Whereas the first two “novels”, Journey to the West and Outlaws of the Marsh, are rambling tales of adventure, travel, and battle (replete with interesting religious components), Mansions, attributed to Cao Xueqin in the 18th century, is a cat of quite a different color. In length it is similar to the earlier works; in fact, at roughly 1700 pages it is the second longest work of literature I have ever read (albeit far behind Proust’s Remembrance of Things Past, clocking in at 4200 pages, and unlikely to be surpassed unless I choose some day to tackle the entire Indian epic Mahabharata). And yet, in style and tone Mansions could not be more different from these Journey or Marsh; in fact, it is much closer to Proust in this regard, as well as The Tale of Genji, which precedes Mansions chronologically by some 700 years but is also rooted in the confined and claustrophobic world of the courtly elite. Personally, I found Mansions a frustrating read, largely because the number of sympathetic characters is miniscule, but also because even the interesting characters do not develop very much, if at all, throughout the story. There is no “plot”–and while the same could be said of both Journey and Marsh, the pace of Mansions is generally slow as death. And speaking of death, that is a major theme of the work; perhaps it can be best described as an extended meditation on the fleetingness of human life, even in the most prosperous of families.

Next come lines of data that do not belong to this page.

Relaxed structures from a DFT study of these cases:
- (cyclopentadienyl)tris(dimethylamido)hafnium adsorbed on a full inhibitor layer of hexafluoroacetylacetone (enol) (bound by Hhfac → C5HO2F6* + ½ H2; 2.7 per nm²) on bare Cu(111)
- the reaction HfCp(NMe2)3 → C11H22HfN3* + H* (by C-H scission; HfCp(NMe2)3 = (cyclopentadienyl)tris(dimethylamido)hafnium) at a full inhibitor layer of hexafluoroacetylacetone (enol) (bound by Hhfac → C5HO2F6* + ½ H2; 2.7 per nm²) on bare Cu(111)
- the reaction [C5HF6O2]* + HfCp(NMe2)3 → NMe2* + [C5HF6O2]Hf(C5H5)(NMe2)2* (HfCp(NMe2)3 = (cyclopentadienyl)tris(dimethylamido)hafnium) at a full inhibitor layer of hexafluoroacetylacetone (enol) (bound by Hhfac → C5HO2F6* + ½ H2; 2.7 per nm²) on bare Cu(111)
- the reaction HfCp(NMe2)3 → Hf(C5H5)(NMe2)2* + NMe2* (HfCp(NMe2)3 = (cyclopentadienyl)tris(dimethylamido)hafnium) at a full inhibitor layer of hexafluoroacetylacetone (enol) (bound by Hhfac → C5HO2F6* + ½ H2; 2.7 per nm²) on bare Cu(111)
- (cyclopentadienyl)tris(dimethylamido)hafnium adsorbed on a full inhibitor layer of hexafluoroacetylacetone (enol) (bound by Hhfac → C5HO2F6* + ½ H2; 2.7 per nm²), less one molecule per cell, on bare Cu(111)
- the reaction HfCp(NMe2)3 → C11H22HfN3* + H* (by C-H scission; HfCp(NMe2)3 = (cyclopentadienyl)tris(dimethylamido)hafnium) at a full inhibitor layer of hexafluoroacetylacetone (enol) (bound by Hhfac → C5HO2F6* + ½ H2; 2.7 per nm²), less one molecule per cell, on bare Cu(111)
- the reaction [C5HF6O2]* + HfCp(NMe2)3 → NMe2* + [C5HF6O2]Hf(C5H5)(NMe2)2* (HfCp(NMe2)3 = (cyclopentadienyl)tris(dimethylamido)hafnium) at a full inhibitor layer of hexafluoroacetylacetone (enol) (bound by Hhfac → C5HO2F6* + ½ H2; 2.7 per nm²), less one molecule per cell, on bare Cu(111)
- the reaction HfCp(NMe2)3 → Hf(C5H5)(NMe2)2* + NMe2* (HfCp(NMe2)3 = (cyclopentadienyl)tris(dimethylamido)hafnium) at a full inhibitor layer of hexafluoroacetylacetone (enol) (bound by Hhfac → C5HO2F6* + ½ H2; 2.7 per nm²), less one molecule per cell, on bare Cu(111)

They can include metastable forms and reference structures, such as a clean host or a free molecule. Learned potentials proposed many of the starting structures, and made any amorphous part.

A slab (C31Cu108F24H27HfN3O8), relaxed in r2SCAN+rVV10 with the first 54 atoms held:
202
Lattice="13.0813 0 0 -6.5407 11.3288 0 0 0 30" pbc="T T F"
Cu 2.907 0 6
Cu 7.267 0 6
Cu 11.628 0 6
Cu 0.727 1.259 6
Cu 5.087 1.259 6
Cu 9.448 1.259 6
Cu -1.454 2.518 6
Cu 2.907 2.518 6
Cu 7.267 2.518 6
Cu 0.727 3.776 6
Cu 5.087 3.776 6
Cu 9.448 3.776 6
Cu -1.454 5.035 6
Cu 2.907 5.035 6
Cu 7.267 5.035 6
Cu -3.634 6.294 6
Cu 0.727 6.294 6
Cu 5.087 6.294 6
Cu -1.454 7.553 6
Cu 2.907 7.553 6
Cu 7.267 7.553 6
Cu -3.634 8.811 6
Cu 0.727 8.811 6
Cu 5.087 8.811 6
Cu -5.814 10.07 6
Cu -1.453 10.07 6
Cu 2.907 10.07 6
Cu 1.454 0 8.056
Cu 5.814 0 8.056
Cu 10.174 0 8.056
Cu -0.727 1.259 8.056
Cu 3.634 1.259 8.056
Cu 7.994 1.259 8.056
Cu 1.454 2.518 8.056
Cu 5.814 2.518 8.056
Cu 10.174 2.518 8.056
Cu -0.727 3.776 8.056
Cu 3.634 3.776 8.056
Cu 7.994 3.776 8.056
Cu -2.907 5.035 8.056
Cu 1.454 5.035 8.056
Cu 5.814 5.035 8.056
Cu -0.727 6.294 8.056
Cu 3.634 6.294 8.056
Cu 7.994 6.294 8.056
Cu -2.907 7.553 8.056
Cu 1.454 7.553 8.056
Cu 5.814 7.553 8.056
Cu -5.087 8.811 8.056
Cu -0.727 8.811 8.056
Cu 3.634 8.811 8.056
Cu -2.907 10.07 8.056
Cu 1.454 10.07 8.056
Cu 5.814 10.07 8.056
Cu 2.177 1.25 10.093
Cu 10.895 1.243 10.078
Cu 6.531 1.264 10.124
Cu -0.031 2.503 10.101
Cu 4.35 2.501 10.096
Cu 8.688 2.509 10.101
Cu 2.177 3.75 10.087
Cu 6.532 3.755 10.132
Cu 10.895 3.76 10.067
Cu -0.007 5.019 10.07
Cu 4.367 5.032 10.119
Cu 8.721 5.013 10.11
Cu -2.193 6.279 10.094
Cu 2.17 6.281 10.066
Cu 6.526 6.282 10.113
Cu 4.367 7.536 10.118
Cu 8.709 7.532 10.088
Cu 0.004 7.551 10.096
Cu -2.177 8.802 10.09
Cu 2.161 8.814 10.123
Cu 6.534 8.806 10.141
Cu -0.008 10.048 10.114
Cu -4.393 10.056 10.107
Cu 4.35 10.057 10.09
Cu -2.18 11.313 10.108
Cu 2.186 11.327 10.112
Cu 6.538 11.299 10.114
Cu 11.647 0.018 12.097
Cu 5.084 1.192 12.138
Cu 0.708 1.259 12.118
Cu 9.448 1.268 12.132
Cu 2.843 2.501 12.127
Cu 0.697 3.757 12.114
Cu 5.064 3.789 12.117
Cu 9.485 3.754 12.136
Cu -1.43 5.02 12.106
Cu 2.856 5.029 12.078
Cu 7.271 4.985 12.103
Cu -3.571 6.269 12.127
Cu 0.717 6.25 12.09
Cu -1.455 7.521 12.093
Cu 2.879 7.51 12.077
Cu 7.262 7.57 12.11
Cu -3.608 8.812 12.076
Cu 5.071 8.774 12.126
Cu 2.875 10.08 12.134
Cu -3.656 11.307 12.106
Cu 0.73 11.327 12.099
Cu -1.451 2.513 12.186
Cu 5.069 6.276 12.235
Cu 0.732 8.777 12.198
Cu -1.478 10.061 12.163
Cu 7.246 2.498 12.252
Cu -5.811 10.078 12.262
H 10.176 2.504 13.104
O 4.235 2.546 13.716
O 8.113 6.403 13.707
O 4.27 9.951 13.779
O -0.038 8.937 14.052
O 7.114 2.764 14.318
O 5.247 6.202 14.282
O 7.238 9.609 14.294
F 0.961 6.432 14.841
C 4.195 2.616 14.992
C 8.141 6.454 14.985
F -2.828 7.535 14.951
F 2.459 7.98 15.019
C 4.374 10.316 14.992
F 2.012 10.68 14.971
F 2.003 3.504 15.083
F 2.208 1.352 15.172
H -0.494 4.452 15.221
F -2.856 5.413 15.345
C 0.19 8.646 15.263
F 9.83 1.023 15.415
H -0.804 2.27 15.42
C 5.723 6.232 15.431
C 6.783 9.878 15.423
O -1.673 10.967 15.41
C 6.607 2.816 15.452
C 1.266 7.581 15.485
C 2.781 2.502 15.552
C -3.53 6.572 15.554
C 3.146 11.018 15.577
C 5.257 2.78 15.85
C 7.066 6.36 15.844
C 5.486 10.245 15.812
F 8.799 3.324 16.249
F 3.563 5.573 16.173
F -4.079 9.511 16.194
C -0.513 4.57 16.305
C -0.387 9.196 16.385
C -1.263 10.317 16.361
C -0.723 2.234 16.51
C 7.604 2.861 16.629
C 4.687 6.178 16.573
C -5.296 9.833 16.598
H -0.442 5.569 16.725
H 0.15 1.653 16.805
F 1.43 7.257 16.787
H 11.471 1.75 16.918
F 2.721 2.568 16.894
H 5.047 2.822 16.908
H 7.261 6.39 16.905
F -3.5 6.806 16.877
H 5.343 10.497 16.854
F 3.004 10.784 16.896
F 4.366 7.423 16.979
F 7.782 1.625 17.14
N -0.62 3.573 17.085
F -5.223 11.03 17.23
H -0.094 8.814 17.352
F 7.402 8.943 17.543
F 7.181 3.636 17.648
F 5.131 5.523 17.664
F 4.022 0.462 17.787
C -1.69 10.747 17.796
H 9.73 4.68 17.94
H 2.134 5.49 18.202
F -2.309 9.742 18.459
F -0.616 11.092 18.544
H 1.753 3.813 18.551
C 10.07 4.476 18.941
C 1.862 4.807 19.011
H 9.632 2.304 19.157
H 6.443 11.277 19.21
Hf -0.644 3.726 19.317
H 11.493 0.88 19.373
H 0.993 7.286 19.507
C 10.029 3.214 19.585
H -2.279 6.456 19.624
H 2.063 0.988 19.682
H 2.701 4.738 19.715
N 0.626 5.221 19.67
C 12.482 0.719 19.806
N 0.186 1.947 19.824
C -2.453 5.411 19.836
C 1.516 1.67 20.345
C 0.741 6.532 20.264
H 2.099 2.584 20.451
H -0.194 6.821 20.74
H 12.346 0.317 20.82
C 10.574 3.367 20.882
C -2.126 4.726 21.033
H 1.536 6.551 21.021
H 1.456 1.196 21.334
H 10.687 2.59 21.622
H -1.67 5.159 21.911

A slab (C20Cu108F24H4O8), relaxed in r2SCAN+rVV10 with the first 54 atoms held:
164
Lattice="13.0813 0 0 -6.5407 11.3288 0 0 0 25" pbc="T T F"
Cu 2.907 0 6
Cu 7.267 0 6
Cu 11.628 0 6
Cu 0.727 1.259 6
Cu 5.087 1.259 6
Cu 9.448 1.259 6
Cu -1.454 2.518 6
Cu 2.907 2.518 6
Cu 7.267 2.518 6
Cu 0.727 3.776 6
Cu 5.087 3.776 6
Cu 9.448 3.776 6
Cu -1.454 5.035 6
Cu 2.907 5.035 6
Cu 7.267 5.035 6
Cu -3.634 6.294 6
Cu 0.727 6.294 6
Cu 5.087 6.294 6
Cu -1.454 7.553 6
Cu 2.907 7.553 6
Cu 7.267 7.553 6
Cu -3.634 8.811 6
Cu 0.727 8.811 6
Cu 5.087 8.811 6
Cu -5.814 10.07 6
Cu -1.453 10.07 6
Cu 2.907 10.07 6
Cu 1.454 0 8.056
Cu 5.814 0 8.056
Cu 10.174 0 8.056
Cu -0.727 1.259 8.056
Cu 3.634 1.259 8.056
Cu 7.994 1.259 8.056
Cu 1.454 2.518 8.056
Cu 5.814 2.518 8.056
Cu 10.174 2.518 8.056
Cu -0.727 3.776 8.056
Cu 3.634 3.776 8.056
Cu 7.994 3.776 8.056
Cu -2.907 5.035 8.056
Cu 1.454 5.035 8.056
Cu 5.814 5.035 8.056
Cu -0.727 6.294 8.056
Cu 3.634 6.294 8.056
Cu 7.994 6.294 8.056
Cu -2.907 7.553 8.056
Cu 1.454 7.553 8.056
Cu 5.814 7.553 8.056
Cu -5.087 8.811 8.056
Cu -0.727 8.811 8.056
Cu 3.634 8.811 8.056
Cu -2.907 10.07 8.056
Cu 1.454 10.07 8.056
Cu 5.814 10.07 8.056
Cu 2.18 1.252 10.101
Cu 6.529 1.266 10.124
Cu 10.887 1.254 10.072
Cu -0.012 2.501 10.08
Cu 4.35 2.501 10.099
Cu 8.684 2.508 10.113
Cu 2.178 3.75 10.089
Cu 6.531 3.759 10.133
Cu 10.892 3.762 10.076
Cu -0.01 5.017 10.07
Cu 4.368 5.033 10.117
Cu 8.713 5.027 10.092
Cu -2.189 6.291 10.114
Cu 2.174 6.284 10.062
Cu 6.526 6.281 10.114
Cu -0.005 7.546 10.085
Cu 4.373 7.544 10.128
Cu 8.71 7.535 10.092
Cu -2.169 8.809 10.112
Cu 2.169 8.813 10.109
Cu 6.528 8.801 10.139
Cu -4.388 10.054 10.102
Cu -0.018 10.057 10.115
Cu 4.355 10.055 10.093
Cu -2.179 11.302 10.133
Cu 2.181 11.31 10.1
Cu 6.545 11.3 10.098
Cu 7.284 0.002 12.098
Cu 11.633 0.053 12.062
Cu 5.089 1.206 12.137
Cu 0.705 1.254 12.12
Cu 9.458 1.26 12.109
Cu 2.838 2.479 12.142
Cu 11.625 2.511 12.129
Cu 9.481 3.744 12.094
Cu 0.693 3.751 12.107
Cu 5.08 3.784 12.116
Cu -1.447 4.995 12.111
Cu 2.854 5.03 12.069
Cu 7.271 4.98 12.11
Cu 0.716 6.239 12.073
Cu -3.577 6.271 12.137
Cu -1.453 7.507 12.131
Cu 2.871 7.5 12.073
Cu 7.26 7.564 12.108
Cu -3.622 8.814 12.08
Cu 0.764 8.785 12.125
Cu 2.891 10.083 12.15
Cu -3.662 11.307 12.12
Cu 5.066 6.29 12.22
Cu 5.069 8.822 12.167
Cu 7.259 10.081 12.223
Cu 7.279 2.492 12.26
Cu -1.479 10.084 12.251
O 4.116 2.851 13.711
O 8.032 6.296 13.669
O -0.446 8.836 13.772
O 4.029 9.633 13.891
O 6.945 9.37 14.136
O 6.932 2.848 14.25
O 5.123 6.306 14.237
F 0.165 6.341 14.797
F 1.889 7.662 14.847
O 5.004 0.001 14.867
F 1.957 4.101 14.924
C 4.251 10.351 14.912
C 4.068 3.047 14.975
C 8.041 6.408 14.95
C -0.224 8.67 15.035
F 1.894 10.724 14.951
F -2.807 5.621 15.067
F -3.131 7.758 15.125
F 9.735 1.115 15.151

Getting back to the characters of the story, while the central protagonist, Pao-yu, can hardly be described as anything other than a preposterously coddled boy-playboy (a Genji in the making, but with less sense), many of the female characters do show a spark that I appreciate. Pao-yu’s ill-fated love—his Albertine, as it were—Taiyu, is essentially his mirror image: vain, selfish, eretheic, though both less coddled and less kind. But other women that surround him, such as the indefatigable Pao-chin, who becomes his wife; outspoken His-jen, Pao-yu’s primary maid and sometime lover; Miao-yu, the aloof but sensual Buddhist nun; Hsi-feng, the comely ‘shrew’ who effectively runs the household; and ‘Granny,’ the matriarch who effectively controls the entire household, are far more intriguing, and more fully developed as characters. As in Genji (which was, of course, written by a woman, Muraskai Shikibu), this elite world is a world dominated by women, with men acting as largely irrelevant appendages that show up from time to time, almost inevitably bringing trouble to the household. The most interesting male figure is undoubtedly Pao-chin’s brother Hsueh-pan, the amorous bisexual rake and bully who is constantly bringing shame to the family (but also enlivining the frequently dull narrative!)
In short, while I am glad to have finally read this masterpiece of East Asian literary history, I am also happy that I will never have to read it again.